As well as assuring future markets and contracts for foreign companies, World Bank involvement in agriculture is also greatly deepening Nigeria‘s indebtedness – and strengthening the hold of international financial institutions. Between 1975 and 1983 the World Bank lent $1.2 billion toward the ADPs; talks are in progress for an additional $172 million loan to finance the ADPs in eight southern states, and another $75 million for an ADP in Borno state. On top of a $250 million loan for fertilizer imports since 1983, a $50 million loan is being negotiated for an afforestation program and for timber plantations, as well as an $85 million loan for livestock projects.

Foreign involvement in Nigerian agriculture is undoubtedly accelerating. The climate for foreign investment is becoming more amenable as the Nigerian economy is restructured under the watchful eye of the IMF, World Bank and international banks despite the lack of a formal agreement. Bureaucratic obstacles to foreign investment still persist-earlier this year five U.S. agribusiness investments were reported to be held up by delays in securing import licenses-but the overall trend is clear. As well as through consulting and joint participation in state projects common in the 1970s, multinationals are beginning to invest in their own agricultural ventures; in some cases this marks a return to activities quickly abandoned after independence. Supplying and distributing for World Bank-backed ADPs and other state projects are other lucrative fields for foreign companies. Even if agribusiness is not immediately profitable, many foreign companies feel it is important to keep or gain a stake in Nigeria, so as to be in a position to take advantage of the country’s huge potential market-Nigeria holds one in four of sub-Saharan Africa’s population.

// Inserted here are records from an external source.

Computed values

Mn₅Au [Cmmm, #65] by PBEsol -> electronic density of states near the Fermi level (within about 0.4 eV) 1.109 states/eV per atom, G_VRH 111.3 GPa, polycrystalline Young's modulus (Hill) 264.8 GPa, max. Γ phonon freq. (computed cell) 264.7 cm^-1, maximum local spin moment 2.748 μB, ν (Hill average) 0.190
Nb₄CoNi₃Si₄ [Pm, #6] by mBEEF -> electronic density of states near the Fermi level (within about 0.4 eV) 0.572 states/eV per atom
Y₂Co₆Al₃B [P-6m2, #187], -3% [0001] uniaxial strain, lateral dimensions fixed by r2SCAN -> electronic density of states near the Fermi level (within about 0.4 eV) 0.670 states/eV per atom, maximum local spin moment 0.736 μB
GeSi₄C₂ [R3m, #160], (0001) in-plane biaxial strain of +1.5% by GFN1-xTB (tight binding) -> electronic density of states near the Fermi level (within about 0.4 eV) 0.151 states/eV per atom
Mo₅S₆ [P-31c, #163] by OFR2 -> electronic density of states near the Fermi level (within about 0.4 eV) 0.653 states/eV per atom
Zr₄S₅Se₂Te [P3m1, #156], 6 GPa by rev-vdW-DF2 (remark: doubtful: the average over energy may be far from the value at the Fermi level itself, and can even change the other way) -> electronic density of states near the Fermi level (within about 0.4 eV) 0.458 states/eV per atom
Fe3CoNi12 [P4/mmm] by vdW-DF-cx -> electronic density of states near the Fermi level (within about 0.4 eV) 1.037 states/eV per atom, DOS spin polarization near EF -65.26 %, maximum local spin moment 2.883 μB
CrPd₁₂ [Im-3, #204] by PBEsol (remark: not the ground state) -> electronic density of states near the Fermi level (within about 0.4 eV) 1.444 states/eV per atom, DOS spin polarization near EF 21.04 %, maximum local spin moment 1.613 μB
MgCu4P2 [P42/mnm] by EV93 (remark: doubtful) -> electronic density of states near the Fermi level (within about 0.4 eV) 0.137 states/eV per atom
Mo₂C [Pbcn, #60], (100) in-plane biaxial strain of +0.5% by PBEsol -> electronic density of states near the Fermi level (within about 0.4 eV) 0.557 states/eV per atom, E_strained − E_unstrained 0.783 meV atom⁻¹, avg. in-plane stress (+ = tension) 2.317 GPa
ScB₁₂ [Fm-3m, #225], 6 GPa by HSE06 -> electronic density of states near the Fermi level (within about 0.4 eV) 0.065 states/eV per atom
TaSn₃Se₈ [P2/m, #10] by rev-vdW-DF2 -> electronic density of states near the Fermi level (within about 0.4 eV) 0.259 states/eV per atom
ScTiPbN [P-3m1, #164], P-3m1-type order, 0% pairs of dissimilar atoms by r2SCAN+SOC -> electronic density of states near the Fermi level (within about 0.4 eV) 0.475 states/eV per atom
TaCoSi [P4/nmm, #129] by r2SCAN -> electronic density of states near the Fermi level (within about 0.4 eV) 0.558 states/eV per atom, energy per atom referenced to the F-43m atomic arrangement 583.7 meV atom⁻¹
HfWSi₂C₄ [P3m1, #156], P3m1-type order, 10% pairs of dissimilar atoms by vdW-DF2 -> electronic density of states near the Fermi level (within about 0.4 eV) 0.260 states/eV per atom
FeCu₂Al₄ [R3m, #160] by PBEsol -> electronic density of states near the Fermi level (within about 0.4 eV) 0.426 states/eV per atom
Sc₆Ni₃Zn₃BC₂ [C2/m, #12] by r2SCAN -> electronic density of states near the Fermi level (within about 0.4 eV) 0.654 states/eV per atom
Cu₂PdAuSn₂ [P4/nmm, #129] by rMS-RPBEl -> electronic density of states near the Fermi level (within about 0.4 eV) 0.334 states/eV per atom
Hf₆Co₄Si₃Ge₃ [Amm2, #38] by BEEF-vdW -> electronic density of states near the Fermi level (within about 0.4 eV) 0.734 states/eV per atom
NbTaCu2Al4 [C2] by BEEF-vdW -> electronic density of states near the Fermi level (within about 0.4 eV) 0.695 states/eV per atom
Fe₂Co₂Cu₅Au₃ [Cm, #8] by r2SCAN -> electronic density of states near the Fermi level (within about 0.4 eV) 0.524 states/eV per atom, DOS spin polarization near EF -49.12 %, maximum local spin moment 3.154 μB
Sc₃RhGaAl₂SnGe [Ima2, #46] by PBEsol -> electronic density of states near the Fermi level (within about 0.4 eV) 0.360 states/eV per atom
Zr₂TiMo₉ [Immm, #71] by HSEsol -> electronic density of states near the Fermi level (within about 0.4 eV) 0.509 states/eV per atom
Ba₅ZnCd₅ [Amm2, #38], (001) in-plane biaxial strain of -1% by r2SCAN -> electronic density of states near the Fermi level (within about 0.4 eV) 0.866 states/eV per atom, E_strained − E_unstrained 0.900 meV atom⁻¹, avg. in-plane stress (+ = tension) -0.384 GPa
InAu₂Al₂P₅ [C222₁, #20] by optPBE-vdW -> electronic density of states near the Fermi level (within about 0.4 eV) 0.400 states/eV per atom
FeCoPt [Pnma, #62], in the FeCoNi lattice by HSE06 -> electronic density of states near the Fermi level (within about 0.4 eV) 0.368 states/eV per atom, DOS spin polarization near EF -34.26 %, maximum local spin moment 3.319 μB
Ni3AgIn4 [P4/mmm], P4/mmm order with 50% unlike pairs by LAK -> electronic density of states near the Fermi level (within about 0.4 eV) 0.387 states/eV per atom
Ag₃Mn₃VS₈ [R-3m, #166], (0001) in-plane biaxial strain of -0.75% by PBEsol -> electronic density of states near the Fermi level (within about 0.4 eV) 0.577 states/eV per atom, DOS spin polarization near EF 14.82 %, maximum local spin moment 3.046 μB, E_strained − E_unstrained 0.431 meV atom⁻¹, avg. in-plane stress (+ = tension) -0.451 GPa
C4N5S3 [P-1] by LDA -> electronic density of states near the Fermi level (within about 0.4 eV) 0.184 states/eV per atom
ScCoC [P4₂/mmc, #131], non-spin-polarized by r2SCAN-L -> electronic density of states near the Fermi level (within about 0.4 eV) 0.646 states/eV per atom
MnPdTe [R3m, #160] by LDA -> electronic density of states near the Fermi level (within about 0.4 eV) 0.378 states/eV per atom, maximum local spin moment 3.906 μB
Zr₆SiGe₅ [C2, #5] by MS2 -> electronic density of states near the Fermi level (within about 0.4 eV) 0.365 states/eV per atom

The full consequences of the new commercial agriculture for Nigeria‘s peasant population-still responsible for by far the bulk of the country’s agricultural production-remain unclear. Already some of the serious side effects of irrigation projects have been seen. Other schemes, like the World Bank-backed ADPs, are superficially less disruptive; but these are forcing peasant communities to depend on foreign imports and a cash economy. Rural differentiation also is heightened, as it is often richer peasants – so-called “progressive farmers”-who benefit most from the schemes. The development of both foreign and Nigerian agribusiness has already forced many peasant farmers from their land and converted many to “outgrowers.” But this has yet to reach major proportions and there are grounds for some optimism in the way peasants have resisted such developments. Peasant farmers are becoming less easily coerced into parting with their lands, and often hold out for compensation with some success. Both Nigerian entrepreneurs and foreign agribusiness are finding that they cannot afford to alienate local peasant communities, on whom they often depend for labor; and they are wary of provoking public opprobrium. Peasant farmers themselves provide the strongest guarantee that the dominance of agribusiness in rural Nigeria is by no means a foregone conclusion- despite the efforts of the government and international agencies to promote it.